Signs & Symbols: Decoding Mediaeval & Renaissance Iconography. An online exhibition from the Dunedin Public Library. Does what is implied on the tin, if you have a grounding in the history of tin-decoration.
posted by Horace Rumpole (10 comments total) 44 users marked this as a favorite
Ooooh, I love a good excuse to go make happy noises at pages of illumination. Thanks for this.
posted by The demon that lives in the air at 7:44 AM on November 13, 2011

Very nice. I think the tin implied a little more decoding than is actually on offer, but that's not a problem.
posted by Segundus at 7:54 AM on November 13, 2011

Thanks, Rumpole. I'll be back in three days, or I'll write.
posted by halfbuckaroo at 7:57 AM on November 13, 2011

Very cool.
posted by pised at 8:00 AM on November 13, 2011

What a coincidence, I was just wondering yesterday why so many cultures from the mid-East to east Asia depicted their portraits of illuminated people with halos and aureolas.

Of course the modern 'decoding' is that it symbolizes 'illumination' (and not literal clouds of light around people's heads). But then, if so, what are we to make of the halos getting smaller, thinner, more transparent as time goes by - they were becoming lesser illuminati? Rising cost of paint? Increased willingness to detail backgrounds? Are such widespread similarities (and differences; aureolas seem more common in Asia) the result of travelling fads? More- or less substantial degrees of illumination? Nods to the 'laurels' of auld?

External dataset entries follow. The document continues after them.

Machine-learning estimates for possibly hypothetical materials.

Formula  Space group  Functional  Result
ZnMg2Si3N6  #8  ML-r2SCAN, quasi-harmonic to first order  mean linear thermal expansion coefficient at 300 K from r2SCAN 4 10⁻⁶/K
MnMg7Ca2 intermetallic  #139  ML-r2SCAN, quasi-harmonic to first order  mean linear thermal expansion coefficient at 300 K from r2SCAN 20 10⁻⁶/K
CrC (chromium carbide)  #194  ML-r²SCAN  αV/3 at 300 K 5 10⁻⁶/K
VReB2 (vanadium rhenium boride)  #38  ML-r2SCAN, quasi-harmonic to first order  mean linear thermal expansion coefficient at 300 K from r2SCAN 5 10⁻⁶/K
Ta4AlSi4As3  #51  ML-r²SCAN  αV/3 at 300 K 8 10⁻⁶/K
MgNiIrSn intermetallic  #119  ML-r2SCAN, quasi-harmonic to first order  mean linear thermal expansion coefficient at 300 K from r2SCAN 13 10⁻⁶/K
BaCoGe (barium cobalt germanide)  #129  ML-r2SCAN, quasi-harmonic to first order  mean linear thermal expansion coefficient at 300 K from r2SCAN 16 10⁻⁶/K
Rh2NiSi (rhodium nickel silicide)  #225  ML-r²SCAN  αV/3 at 300 K 10 10⁻⁶/K
SrCa7Cu11NiO20  #65  ML-r²SCAN  αV/3 at 300 K 12 10⁻⁶/K
Li2CdTiO4  I-42m  ML-r²SCAN  αV/3 at 300 K 8 10⁻⁶/K
Ti5Fe2Ru8In2Si3  #12  ML-r2SCAN+rVV10, quasi-harmonic to first order  mean linear thermal expansion coefficient at 300 K from r2SCAN 7 10⁻⁶/K
Cd2Cu4Sn2PbSe9  C2/c  ML-r²SCAN  αV/3 at 300 K 11 10⁻⁶/K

ML-DFT (PBEsol) predicts that PrNiGe2 [Cmcm] has a bulk modulus of 108 GPa. ML-r²SCAN on a learned potential's paths gives interstitial Ag (Ag(i)) diffusion in rhombohedral AgAlSe2 [R-3m] (path: the easiest) a migration barrier of 0.07 eV. ML-r2SCAN meta-GGA gives largely disordered Si3Rh in contact with a-SiO2 (remark: a learned potential made the glass; this method failed a lab check) an effective work function of 4.16 eV. ML-r2SCAN meta-GGA predicts that the Rh_P + P_Rh antisite pair in tetragonal Rh2InP2 [I4/mmm] (charge: 0) has an energy to exchange two nearby atoms of 2.39 eV. ML-r²SCAN with HSE06 band edges predicts that Cu on Pt's site in DyCuPtS3 [P212121] (in the growth that favours it most) (remark: further charges may be stable) has a formation energy with Fermi level in mid gap of 0.30 eV. ML-r2SCAN meta-GGA predicts that tetragonal FeCo4Ni4 [I4/mmm] has a plasma frequency of 6.37 eV. ML-r²SCAN+rVV10 predicts that the (010) monoclinic C7H6AgN5 surface [P21/c] has an ionization energy of 5.51 eV. ML-r²SCAN with HSE06 band edges predicts that a F(O) center in barite (BaSO4) (remark: further charges may be stable) has a transition level above valence band (+1/0) of 3.45 eV. ML-r²SCAN with HSE06's shift predicts that a-Si0.79Al0.21O0.375N1.013 (remark: a learned potential made the glass; this method failed a lab check) has a predicted Tauc gap of 4.85 eV. ML-r2SCAN meta-GGA gives the (041) orthorhombic CrPd6Cu5 surface [Cmmm] a work function of 4.63 eV. ML-RPBE predicts that the (001) orthorhombic FeRh5Ga6 surface [Immm] has an adsorption energy of S by RPBE of -0.86 eV. ML-r²SCAN+rVV10 predicts that amorphous Si47Se43Pb10 (remark: a learned potential made the glass) has a density of 3.83 g/cm³. ML-r2SCAN meta-GGA gives hexagonal Y3NiInS7 [P63] (temp. 300 K) an isotopically pure lattice thermal conductivity of 1.34 W/(m K). ML-r2SCAN meta-GGA predicts that cubic AgHfF6 [Fm-3m] has an electronic permittivity of 2.66. ML-r²SCAN+rVV10 gives CoAl (110) deposited on MoC (10−10) (remark: this method failed a lab check) a work of separation of 4.47 J/m². ML-r²SCAN+rVV10 with HSE06 band edges predicts that an Al(i) center in orthorhombic LaBiTe3 [Cmcm] (in the growth regime where the defect forms most readily) (remark: further charges may be stable) has a formation energy with Fermi level in mid gap of 1.32 eV.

{"formula": "In0.25Ga0.75As0.0625P0.9375/In0.25Al0.125Ga0.625As0.875P0.125 on GaAs(001)", "xc": "ML-HSE06 with spin–orbit coupling", "remark": "this method failed a lab check", "electron barrier from the first layer into the second [eV]": -0.3}
{"formula": "melt-quenched amorphous (HfO2)0.355(Al2O3)0.171(ZrO2)0.329(La2O3)0.145", "xc": "ML-r2SCAN meta-GGA", "remark": "a learned potential made the glass", "static dielectric constant": 19}
{"formula": "ordered Mg0.75Hg0.25Se", "sg": "P-43m", "case": "magnesium-site zinc", "xc": "an ML model of the study of a defect (r2SCAN+rVV10, against HSE06's band edges, with one trapped carrier's self-interaction removed)", "remark": "further charges may be stable", "defect's formation energy in mid-gap, under the growth that favours it [eV]": 0.0}
{"formula": "ZnS0.0625Se0.9375–ZnS0.4375Te0.5625 heterointerface (substrate: MgSe(110))", "xc": "ML-HSE06 with spin–orbit coupling", "remark": "this method failed a lab check", "hole barrier from the first layer into the second [eV]": -0.4}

ML estimates for possibly hypothetical materials (not calculations).

WS₂(0001) on a NaTmS₂(101̄4) substrate by ML-r2SCAN+rVV10 with HSE06 band edges (remark: 4f levels left out) -> VBO (WS₂ relative to NaTmS₂) 0.38 eV
NaI(100) on an AgScSe₂(101̄4) substrate by ML-r2SCAN+rVV10 with HSE06 band edges -> VBO (NaI relative to AgScSe₂) -1.71 eV
CaSc₂O₄(001) on a hexagonal CdS(101̄0) substrate by ML-r2SCAN+rVV10 with HSE06 band edges -> VBO (CaSc₂O₄ relative to CdS) -0.93 eV
MgBe₂N₂(101̄1) on an AgInSe₂(110) substrate by ML-r2SCAN+rVV10 with HSE06 band edges -> VBO (MgBe₂N₂ relative to AgInSe₂) -0.13 eV
cubic ZnS(100) on a WS₂(0001) substrate by ML-r2SCAN+rVV10 with HSE06 band edges -> VBO (ZnS relative to WS₂) -0.13 eV
Fm-3m RbF(100) on R-3c Al2O3(0001) by ML-r2SCAN+rVV10 with HSE06 band edges -> VBO (RbF relative to Al₂O₃) -1.84 eV
SiC(110) (F4̄3m) on a tetragonal HfO₂(001) substrate by ML-r2SCAN+rVV10 with HSE06 band edges -> VBO (SiC relative to HfO₂) 2.79 eV
P63mc CdSe(10-10) on P63mc GaN(10-10) by ML-r2SCAN+rVV10 with HSE06 band edges -> VBO (CdSe relative to GaN) 0.67 eV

Neural-network predictions (not calculations).

Q: What does ML-r²SCAN give for monoclinic CrNb3N6 (No. 11)?
A: The estimated band-gap energy is 0.04 eV.

Task: estimate the ML-r²SCAN+rVV10 result for BSbO3Se (P1).
Answer: estimated band-gap energy 1.67 eV

Q: What does ML-r²SCAN give for tetragonal FeNiSi4 (No. 123)?
A: The estimated band-gap energy is 0.00 eV.

Q: What does ML-r²SCAN give for CuMn5(PO4)4 (P21)?
A: The estimated band-gap energy is 0.39 eV.

Q: What does ML-optB86b-vdW give for rhombohedral CsNa2Li6F (No. 160)?
A: The estimated band-gap energy is 0.00 eV.

Q: What does ML-r²SCAN+rVV10 give for monoclinic Ba3PtP (No. 14)?
A: The estimated band-gap energy is 0.00 eV.

Task: estimate the ML-r²SCAN+rVV10 result for Au3Al2 (Pnma).
Answer: estimated band-gap energy 0.00 eV

Task: estimate the ML-r²SCAN+rVV10 result for K4BaZn3Sn2S10 (P-1).
Answer: estimated band-gap energy 2.65 eV

Task: estimate the ML-r²SCAN result for SrCaPtGa (F222).
Answer: estimated band-gap energy 0.00 eV

Task: estimate the ML-r²SCAN result for Sr2GaGe3 (Cm).
Answer: estimated band-gap energy 0.00 eV

Q: What does ML-r²SCAN0 give for tetragonal Ba11Be4YO16 (No. 139)?
A: The estimated band-gap energy is 0.15 eV.

Q: What does ML-r²SCAN+rVV10 give for orthorhombic SrCrZn4 (No. 63)?
A: The estimated band-gap energy is 0.00 eV.

Task: estimate the ML-r²SCAN+rVV10 result for orthorhombic Au3InSb2 (No. 63).
Answer: estimated band-gap energy 0.00 eV

Task: estimate the ML-r²SCAN result for MnRh5Pt6 (Immm).
Answer: estimated band-gap energy 0.00 eV

Q: What does ML-r²SCAN give for monoclinic ordered IrGe0.5Si0.5 (No. 11)?
A: The estimated band-gap energy is 0.00 eV.

Q: What does ML-r²SCAN+rVV10 give for monoclinic FrSc5Se8 (No. 12)?
A: The estimated band-gap energy is 1.34 eV.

Enquiring minds want to know! Alas, no answers on the exhibition's page. And of course it's just silly to suggest that such depictions had some basis in, say, actual glowing heads. Maybe.
posted by Twang at 8:43 AM on November 13, 2011

The exhibition catalog can be downloaded as a PDF. Fantastic find, thanks.
posted by immlass at 9:17 AM on November 13, 2011

My trusty copy of Signs and Symbols in Christian Art, by George Ferguson, has Halos listed in section XI, "Radiances, Letters, Colors, and Numbers." After discussing Aureoles, and Mandorlas, we come to the Halo, or Nimbus. It's defined as a zone of light, generally represented as a circle, square, or triangle.

If I remember correctly, the depiction of the halo started with medieval love of flat, elaborate patterning that, as things got back into the classical mode of three-dimensional roundedness and realistic observation, got fainter and fainter until some artists dropped it entirely. But that's a progression that doesn't follow a strict linear timeline - changing tastes and the desires of the person commissioning the work have something to do with it as well.
posted by PussKillian at 1:10 PM on November 13, 2011 [1 favorite]

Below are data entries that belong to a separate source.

Neural-network predictions for real and hypothetical materials.

When the cubic VRh3(100)/monoclinic GdNbO4(22-1) contact is calculated with ML-r2SCAN+rVV10 with HSE06 band edges (remark: this method failed a lab check; 4f levels left out), the ΦBn is 1.36 eV.
We ran ML-r2SCAN+rVV10 with HSE06 band edges on Fm-3m Cu(100) on Fm-3m TbN(100) (remark: this method failed a lab check; 4f levels left out) and found that its ΦBn is -0.21 eV.
When the hexagonal WB2(0001)/monoclinic InTaO4(010) contact is calculated with ML-r2SCAN+rVV10 with HSE06 band edges (remark: this method failed a lab check), the ΦBn is 1.20 eV.
We ran ML-r2SCAN+rVV10 with HSE06 band edges on the cubic Au(111)/orthorhombic Ag2BaSnS4(001) contact (remark: this method failed a lab check) and found that its ΦBn is 0.92 eV.
We ran ML-r2SCAN+rVV10 with HSE06 band edges on the cubic CuAu3(100)/monoclinic ZrMo2O8(001) contact (remark: this method failed a lab check) and found that its ΦBn is 0.42 eV.
When the cubic FeCo(110)/cubic Si(111) contact is calculated with ML-r2SCAN+rVV10 with HSE06 band edges (remark: this method failed a lab check), the ΦBn is 0.56 eV.
When the trigonal TiTe2(0001)/orthorhombic ZnSiN2(010) contact is calculated with ML-r2SCAN+rVV10 with HSE06 band edges (remark: this method failed a lab check), the ΦBn is 2.92 eV.
When the hexagonal Be(0001)/trigonal MgBe2N2(0001) contact, lattice match 3 is calculated with ML-r2SCAN+rVV10 with HSE06 band edges (remark: this method failed a lab check), the ΦBn is 4.15 eV.
We ran ML-r2SCAN+rVV10 with HSE06 band edges on the hexagonal Mo2GaC(0001)/cubic Cs2SnCl6(111) contact, lattice match 3 (remark: this method failed a lab check) and found that its ΦBn is 0.13 eV.
When Pm-3m NiAl(110) on Fm-3m RbF(100) is calculated with ML-r2SCAN+rVV10 with HSE06 band edges (remark: this method failed a lab check), the ΦBn is 2.40 eV.
We ran ML-r2SCAN+rVV10 with HSE06 band edges on the hexagonal Ti(0001)/orthorhombic BaTiO3(010) contact (remark: this method failed a lab check) and found that its ΦBn is 0.14 eV.
When the hexagonal Nb2AlC(0001)/orthorhombic Al2TiO5(011) contact is calculated with ML-r2SCAN+rVV10 with HSE06 band edges (remark: this method failed a lab check), the ΦBn is 0.59 eV.
We ran ML-r2SCAN+rVV10 with HSE06 band edges on the TaN(10-11) [P-62m]/cubic NaCl(100) contact, lattice match 2 (remark: this method failed a lab check) and found that its ΦBn is 1.97 eV.
We ran ML-r2SCAN+rVV10 with HSE06 band edges on I4/mcm Co2B(101) on Pmc21 AlGaN2(010) [wurtzite (10-10)] (remark: this method failed a lab check) and found that its ΦBn is 2.05 eV.
We ran ML-r2SCAN+rVV10 with HSE06 band edges on the hexagonal Ti2InN(0001)/rhombohedral KLaO2(0001) contact (remark: this method failed a lab check) and found that its ΦBn is 4.44 eV.
We ran ML-r2SCAN+rVV10 with HSE06 band edges on the hexagonal Ti5Si3(10-10)/rhombohedral La4Ti3O12(01-12) contact, lattice match 2 (remark: this method failed a lab check) and found that its ΦBn is 0.58 eV.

I think the flat dinner-plate type halo shows up in the 15th century with Masaccio, closely tied to Italian experiments with linear perspective and that trend's descendants. If you're shooting for a 'realistic' effect, that sort of gold leaf nimbus doesn't play real nice with the illusion. The classical halos that spring to mind (thinking of a handful of images of Sol Invictus that spring to memory) are also pretty darn flat and planar, as are the ones in early Buddhist art.

Nice O.P.!
posted by Capybara at 3:06 PM on November 13, 2011 [2 favorites]

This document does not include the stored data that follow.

Estimates, from a fitted model

Panel (b): KYO2 [I41/amd], room-temperature ML-estimated formation enthalpy -3.07 eV atom⁻¹.
Panel (b): PtFe2NiAl4, room-temperature ML-estimated bulk modulus 184 gigapascals.
Panel (b): SbCl, room-temperature ML-estimated bulk modulus 14.4 gigapascals.
Panel (b): SrMgC2O6, room-temperature ML-estimated formation enthalpy -2.40 eV atom⁻¹.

ML-r²SCAN+rVV10 gives amorphous Ge27Te39S34 (at.%) (remark: a learned potential made the glass) a Young modulus of 18.6 GPa.

ML-r2SCAN predicts that amorphous Ni71Hf7B22 (at.%) (remark: a learned potential made the glass; the modulus is about 15% above a fully relaxed glass's) has a Young modulus of 141 GPa.

ML-r²SCAN+rVV10 predicts that amorphous ZnO–In2O3–WO3 (79.1 mol% ZnO, 9.9 mol% In2O3, 11 mol% WO3) (remark: a learned potential made the glass) has a Young modulus of 89 GPa.

ML-r²SCAN+rVV10 predicts that amorphous Si0.96Zr0.04O1.45N0.36 (remark: a learned potential made the glass) has a Young modulus of 97 GPa.

ML-r²SCAN+rVV10 gives amorphous Ba49Nb41Sr10 oxynitride with 54% N (remark: a learned potential made the glass) a Young modulus of 49.5 GPa.

ML-r²SCAN+rVV10 predicts that amorphous Ta46Mg41In13 oxide (remark: a learned potential made the glass) has a Young modulus of 110 GPa.

ML-r²SCAN+rVV10 predicts that amorphous Hf0.77La0.23O1.02N0.58 (remark: a learned potential made the glass) has a Young modulus of 132 GPa.

ML-r²SCAN+rVV10 gives amorphous Si51Y25B16Al8 oxynitride with 25% N (remark: a learned potential made the glass) a Young modulus of 103 GPa.

ML-r²SCAN+rVV10 gives amorphous La2O3–TiO2 (70.9 mol% La2O3, 29.1 mol% TiO2) (remark: a learned potential made the glass) a Young modulus of 83 GPa.

ML-r²SCAN+rVV10 predicts that amorphous In16Sb45Te39 (at.%) (remark: a learned potential made the glass) has a Young modulus of 27.0 GPa.

ML-r²SCAN+rVV10 gives amorphous Cu80Zr20 oxynitride with 43% N (remark: a learned potential made the glass) a Young modulus of 89 GPa.

ML-r²SCAN+rVV10 gives amorphous SiO2–Nb2O5 (92.5 mol% SiO2, 7.5 mol% Nb2O5) (remark: a learned potential made the glass) a Young modulus of 62 GPa.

Estimates, from a fitted model

compound | ML-estimated highest zone-center phonon frequency [cm⁻¹]
Hg7BiO12, 633
K3Cd3CO3F7, 1017
calcium zinc copper sulfide Ca0.74Zn0.26CuS2, 378
iron nickel rhodium oxide Fe3Ni2RhO8, 665
CuFeP2O7, 1188
CsInO2, 584
C5Co4Ge3, 798
mercury rhenium oxide Hg2Re2O7, 750
KFe(TeO4)2, 854
KCuP2, 448
manganese thallium sulfide MnTlS3, 400
cubic lithium nickel gallium oxide Li2Ni3GaO8 (Fd-3m), 654
La-In-Pb compound La4In2Pb, 152
trigonal K2SnC6N6 (P-31m), 2230
NiPTe3, 417
V16H8F2Cs2O2, 1159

Crystal, Space group, Case, Functional, Remark, Result
Co, P63/mmc, dilute Zr solute, ML-DFT (r2SCAN), -, enthalpy of solution from the pure element 0.28 eV
LuRh2 (110) [Fd-3m]/zirconium disulfide (0001) [P-3m1], -, -, ML-r2SCAN+rVV10, this method failed a lab check, interface separation energy 1.81 J m-2
Cr2Cu2Ge7, C2/m, -, ML-DFT (r2SCAN), -, compression modulus 83 GPa
BaCrSe2, P4/nmm, -, ML-r2SCAN+rVV10, -, ΔEf -1.55 eV per atom
arsenopyrite-type RhSb2, -, "Sr_Sb center, in the growth regime where the defect forms most readily", ML-r2SCAN with HSE06 band edges, further charges may be stable, ΔHf (EF = E_VBM + Eg/2) 2.03 eV
MnTi3N3, P4/nmm, -, ML-DFT (r2SCAN), -, estimated energy gap 0.00 eV
CaH2P4O12, P4/nbm, -, ML-DFT (r2SCAN), -, optical permittivity ε_opt 2.47
InP2O2N3, P21/c, -, ML-DFT (r2SCAN), -, ΔEf -1.15 eV per atom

# Surrogate-model predictions for materials that may not exist (not first-principles results)

ML-r²SCAN+rVV10 run on C₁₃H₁₂Cl₃B₃Zn (space group P-1) finished: crystallographic density D_x = 1.68 g/cc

Medieval Christianity saw the Jewish Bible as an allegory to the future coming of Christ and his life. Medieval Christians believed the Old Testament had been God's way of preparing people for the coming of Christ, sort of like children's books prepare us for adulthood. So in Medieval art you see Old testament stories allegorically re-told as events in Christs life. It's pretty arcane to us today, but cool when you get into the details, there's a system with codes and keys that when revealed can mirror a religious experience in that "ah hah!" moment. The art can be intensely detailed and difficult to decipher. I'm not sure we have anything like it in the modern world, maybe semiotics, but that's not allegorical. I'm not at all religious but medieval art is a world that's really interesting and complex, probably more than most people give it credit (dark ages and all).
posted by stbalbach at 6:13 PM on November 13, 2011

You know that for a while square halos (as opposed to the round ones for saints) were used for people who were distinguished but secular?